With US oil companies out of Libya, will allies join embargo? Western Europe, Japan can no longer resist on grounds that US companies still operate in Libya
Washington
The last vestiges of American presence in Libya will be officially gone after June 30, when the five remaining US oil companies are due to stop operating there. In the short run, the move is unlikely to make much difference to the already struggling Libyan economy, Libya experts say. The Libyans are capable of extracting the oil without American help, and they can continue to use the oil-pumping facilities, whether the United States likes it or not.
But the pullout has a symbolic impact: It means that US allies can no longer resist American pressure for a trade embargo on Libya on the grounds that US companies still operate there.
When President Reagan, trying to isolate Libya for its terrorist activities, announced the trade embargo last January, he hoped Western Europe and Japan would follow suit. But these countries -- active importers of Libyan oil -- balked, noting that five US companies still operated there.
Western Europe still might not impose sanctions, Libya watchers say, but not on the grounds of US firms in Libya.
``The US presence gave Libya a certain respectability and creditworthiness that won't be there after June 30,'' says Libya expert G. Henry M. Schuler.
On Feb. 1, the US companies were granted a special license that would give them until June 30 to sell their assets to Libya, rather than force the US companies to accept bargain-basement prices or get nothing at all by just leaving the country. The windfall to Libya would have been more than $1 billion, the Treasury Department estimated. Later the administration announced that the companies would have to stop operating on June 30.
Even today, the companies still have not sold their drilling rights and equipment back to Libya and are under little pressure to do so. They may continue to negotiate with Libya past the June 30 deadline. Conoco spokesman David Moffitt says that negotiations have been ``inconclusive.''
Moreover, Libya can continue to use the oil-producing facilities to pump out oil. And one analyst notes that as long as the companies still have title to their assets, they're not likely to rock the boat, in the hope that things will eventually settle down and they can resume production.
However, the American stance could make it more palatable for Western Europe and Japan to think about an embargo. That's especially true during a world oil glut.

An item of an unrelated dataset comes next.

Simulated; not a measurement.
{"formula": "YbCdGe", "space_group": "P-62m", "property": "a calculation that gave no result", "of": {"calculation": "the Boltzmann equation for a metal", "settings": {"spin-orbit": false, "functional": "r2SCAN"}}, "method": {"name": "An attempt at harmonic phonons and their coupling to the electrons by linear response in r²SCAN, without spin–orbit coupling, and then at the Boltzmann equation", "program": "dft"}, "notes": ["The remaining notes are on the crystal's structure and ground state.", "r²SCAN binds trivalent Yb too weakly, by about 0.6 eV for each Yb atom beyond its usual error, and divalent YbCl₂ by 0.4, in our tests against measurement. It also puts Yb's filled 4f levels too high, which narrows the gap of a compound of divalent Yb or closes it."], "caution": "The crystal's structure or ground state is in some doubt; see the notes after the results.", "structure": {"cell": {"a": 7.264, "c": 4.382}, "sites": [["Yb", "3f", 0.4152, 0, 0], ["Cd", "3g", 0.7472, 0, 0.5], ["Ge", "1a", 0, 0, 0], ["Ge", "2d", "1/3", "2/3", 0.5]], "relaxed_in": "r²SCAN", "starting_structure": "a calculated one from the Materials Project"}, "ground_state": {"method": "r²SCAN", "program": "dft", "energy_above_hull_meV_per_atom": 0, "magnetic_order": "none"}, "notes_on_the_results": {"notes": ["No value is given. Its electrons' response to the phonons didn't converge. r²SCAN treats the f electrons of Yb as ordinary band electrons, which is wrong where they are nearly localised. Semilocal functionals put Yb's filled 4f levels too high, which makes metals of some of its compounds that are really insulators, and this may be one.", "The remaining notes are on the crystal's structure and ground state.", "Learned potentials relaxed some other structures of this formula and put them higher, and DFT didn't calculate them, so one may still be lower.", "The ground state's bands, in r²SCAN, touch or overlap only slightly, and that functional can close a real gap.", "Spin–orbit coupling takes the ground state's density of states at the Fermi level from 0.15 to 1.32 per eV per atom. So large a change may come from a sharp peak, and is then unreliable."]}, "run_times": {"this_calculation": ["r²SCAN single point, 2 runs (9 atoms): 13 s (96 k-points) and 33 s (539 k-points) on 4 vCPUs (Intel Xeon).", "r²SCAN relaxation (9 atoms, 225 k-points, 2 steps): 25 s on 4 vCPUs (Intel Xeon).", "r²SCAN DFPT electron–phonon coupling with its ground state, Boltzmann resistivity and Eliashberg equations, with its SCF unconverged (9 atoms, 324 k-points, 12-point q-mesh): 4.7 h on 60 vCPUs (Intel Xeon).", "Together these used 279 vCPU-hours."]}}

The US embargo has done little harm to Libya, because US trade with that country was negligible.
But a European and Japanese embargo could do some real harm to Libya, analysts say. Libya imports almost all of its consumer goods and equipment, (including oil-producing equipment) from the outside. In 1984, Europe and Japan bought about $7.7 billion in Libyan oil exports, or about 70 percent of Libya's total exports, according to the International Monetary Fund. Libya then used that hard currency to buy almost three-fourths of its total imports from those same countries.

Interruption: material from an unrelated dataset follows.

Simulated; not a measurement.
{"formula": "C8H18N2NiP2S2", "space_group": "P2_1/c", "property": "band gap under pressure", "method": {"name": "r²SCAN+rVV10, from cells of slightly less and more volume with the shape and atoms relaxed, at 0 K", "program": "dft", "known_error": "In our tests of r²SCAN on nine mostly stiff crystals without moments, the gap's dE/d ln V was on average 1.0 eV from the measured one and its dE/dP 7 meV per GPa, though a soft crystal's error per GPa can be many times that."}, "notes": ["Its molecules, chains or layers are only weakly bound to one another, so the modulus, and any slope per GPa, is rough.", "The remaining notes are on the crystal's structure and ground state.", "In a crystal of molecules, the gap in r²SCAN+rVV10 was typically 35 to 45% narrower than by G₀W₀ in our tests."], "caution": "Some of these results are doubtful; see the notes after them.", "values": {"gap_slope_with_pressure_meV_per_GPa": -67.5, "gap_slope_with_log_volume_eV": 0.66, "least_direct_gap_slope_with_log_volume_eV": 0.66, "hydrostatic_bulk_modulus_GPa": 9.7}, "structure": {"cell": {"a": 6.24, "b": 6.858, "c": 17.321, "beta": 111.61}, "sites": [["N", "4e", 0.2027, 0.1333, 0.968], ["H", "4e", 0.0794, 0.022, 0.5681], ["H", "4e", 0.1167, 0.5449, 0.3125], ["H", "4e", 0.1187, 0.0284, 0.675], ["H", "4e", 0.1197, 0.615, 0.7085], ["H", "4e", 0.1508, 0.5977, 0.9027], ["H", "4e", 0.16, 0.1118, 0.2621], ["H", "4e", 0.4983, 0.2538, 0.7258], ["H", "4e", 0.5089, 0.2398, 0.6241], ["H", "4e", 0.4761, 0.5286, 0.3275], ["Ni", "2a", 0, 0, 0], ["C", "4e", 0.036, 0.1007, 0.6151], ["C", "4e", 0.0688, 0.0382, 0.203], ["C", "4e", 0.3408, 0.2086, 0.9465], ["C", "4e", 0.4493, 0.1745, 0.1653], ["P", "4e", 0.1385, 0.1507, 0.1206], ["S", "4e", 0.4722, 0.6868, 0.0842]], "relaxed_in": "r²SCAN+rVV10", "starting_structure": "a measured one from the Crystallography Open Database"}, "ground_state": {"method": "r²SCAN+rVV10", "program": "dft", "energy_above_hull_meV_per_atom": 127, "band_gap_eV": 2.26, "magnetic_order": "none"}, "notes_on_the_results": {"notes": ["With 2% less and more volume (steps of 0.02 in ln V), and the shape and atoms relaxed, the pressure changes by +0.21 and −0.18 GPa, which is a bulk modulus of 9.7 GPa. Each 1% of volume changes a by 0.13%, b by 0.56% and c by 0.13%, and the angles too.", "The r²SCAN+rVV10 gap changes by −13 meV when squeezed and by +14 meV when stretched, so dE/d ln V is 0.66 eV and dE/dP is −67.5 meV per GPa.", "The gap stays direct, so the least direct gap has nearly the same slope.", "A slope of under 1 eV in the volume is within the method's error, so even its sign is unsure.", "The remaining notes are on the crystal's structure and ground state.", "Its volume ends 9% smaller than in the measured structure from which it began. The calculation leaves out thermal and zero-point expansion."]}, "run_times": {"this_property": ["r²SCAN+rVV10 relaxation in a fixed cell, 9 runs (66 atoms, 60 k-points): from 29 s (3 steps) to 1.7 min (7 steps) on 16 vCPUs, summing to 7.9 min.", "r²SCAN+rVV10 single point with band energies, 3 runs (66 atoms, 18 k-points, bands at 26 k-points): 15 to 24 s each on 16 vCPUs (Intel Xeon), summing to 61 s.", "Together these used 2.4 vCPU-hours."]}}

Earlier this month, Libyan leader Col. Muammar Qaddafi indicated Libya could tough out a European embargo and return to austere self-sufficiency.
``But he's taking a chance,'' notes a State Department official: The Libyan people, already living under austere conditions, may not think further belt-tightening is such a great idea.

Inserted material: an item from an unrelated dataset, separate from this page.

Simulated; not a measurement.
{"formula": "YPtZn2Al", "space_group": "Imm2", "property": "orbital make-up of the electronic states", "method": {"name": "r²SCAN, with Löwdin's projections of the states", "program": "our DFT code", "known_error": "In our tests on 61 crystals, our DFT code and VASP agreed within 0.05 eV on a centre and 1 point on a share nine times in ten, but another choice of orbitals often changes a share by 10 to 60% of itself, and typically moves a centre by 0.1 eV, or by 0.3 for an early metal's d and 0.7 for a metal's p."}, "notes": ["Our DFT code projects the states on free atoms' orbitals, made orthogonal by Löwdin's method, and our own script averages over energy, so counts and shares are approximate.", "A shell's centre is the mean energy of the middle 80% of its filled states, over all its element's atoms, and its marks are the means around their 10% and 90% points. Its count includes its share of the bonds, so a formally empty shell has one too.", "In our tests against measurement (in arXiv:1505.05245 and arXiv:2007.11150), r²SCAN put the d states of Zn and Cd 1.6 to 3.2 eV too high.", "Energies are from the Fermi level, and states are counted down to −12 eV, or −17 for Y 4d, Zn 3d and Al 3p. A shell may have gaps between its marks, so its centre is a mean and needn't be a level. Weight in a distant band can pull a mark far out, and the centre too.", "Densities of states are of both spins, and are converged to about 5%, except beside narrow peaks and in dips. Those at the Fermi level are averaged over about 0.1 eV, so beside a steep edge they take in its tail.", "The rest of the states lies in shells that aren't named, such as most elements' outer s, or in no orbital, as between the atoms. Most metals' empty p shells aren't projected on, so their neighbours' counts and shares take in part of that weight.", "The d shell of Y is wide enough to take in part of the neighbours' states, so its weight in the filled states and at the Fermi level can be too high.", "These states are calculated without spin–orbit coupling, which would split Pt 5d."], "values": {"filled_shells": {"Y 4d": {"electrons_per_atom": 2.2, "centre_eV": -2.51, "lower_mark_eV": -6.1, "upper_mark_eV": -0.3}, "Pt 5d": {"electrons_per_atom": 9.1, "centre_eV": -3.74, "lower_mark_eV": -5.2, "upper_mark_eV": -2.2}, "Zn 3d": {"electrons_per_atom": 9.9, "centre_eV": -7.54, "lower_mark_eV": -7.9, "upper_mark_eV": -7.0}, "Al 3p": {"electrons_per_atom": 2.8, "centre_eV": -3.42, "lower_mark_eV": -7.4, "upper_mark_eV": -0.5}}, "states_at_the_fermi_level_per_eV_per_atom": 0.48, "mean_states_per_eV_per_atom_in_ranges_from_the_fermi_level": {"−1.5 to 0 eV": 0.44, "−0.3 to 0 eV": 0.46, "0 to 0.3 eV": 0.47, "0 to 1.5 eV": 0.4}, "shares_at_the_fermi_level_percent": {"Y 4d": 34, "Al 3p": 23, "Pt 5d": 11, "Zn 3d": 1, "the rest": 31}, "states_at_the_fermi_level_per_eV_per_atom_of_its_element": {"Y 4d": 0.82, "Pt 5d": 0.26, "Zn 3d": 0.013, "Al 3p": 0.54}}, "structure": {"cell": {"a": 3.841, "b": 4.14, "c": 11.423}, "sites": [["Y", "2a", 0, 0, 0], ["Pt", "2a", 0, 0, 0.3925], ["Zn", "2a", 0, 0, 0.6121], ["Zn", "2b", 0, 0.5, 0.2547], ["Al", "2b", 0, 0.5, 0.7522]], "relaxed_in": "r²SCAN", "starting_structure": "a calculated one from the Alexandria database"}, "ground_state": {"method": "r²SCAN", "program": "our DFT code", "energy_above_hull_meV_per_atom": 83, "magnetic_order": "none"}, "notes_on_the_results": {"notes": ["Within 1.5 eV of the Fermi level the density of states, per eV and atom and averaged over about 0.1 eV, is highest (0.48) at +1.00 eV. Within 1.5 eV of the Fermi level it is lowest (0.21) at +1.40 eV."]}, "run_times": {"this_property": ["Our DFT code, r²SCAN single point with density of states (5 atoms, 10×10×10 k-mesh, 18×18×18 k-mesh for the density of states): 26 s on 16 vCPUs (AMD EPYC)."]}}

For a year now, Libyans have had to cut way back on what they could import, while the country tried to boost its foreign reserves. The drop in oil prices, which has made a large dent in Libya's oil revenues, compounded the problem.
But Fariborz Ghadar, director of George Washington University's international business program, doubts the US action will be the straw that breaks the Libyan economy -- or Qaddafi's regime. The economy ``has already been crippled'' by falling oil prices and industrial problems, he says. Moreover, he notes that the Libyans could always get around a trade embargo by finding a middleman or two to cover up where the oil originated.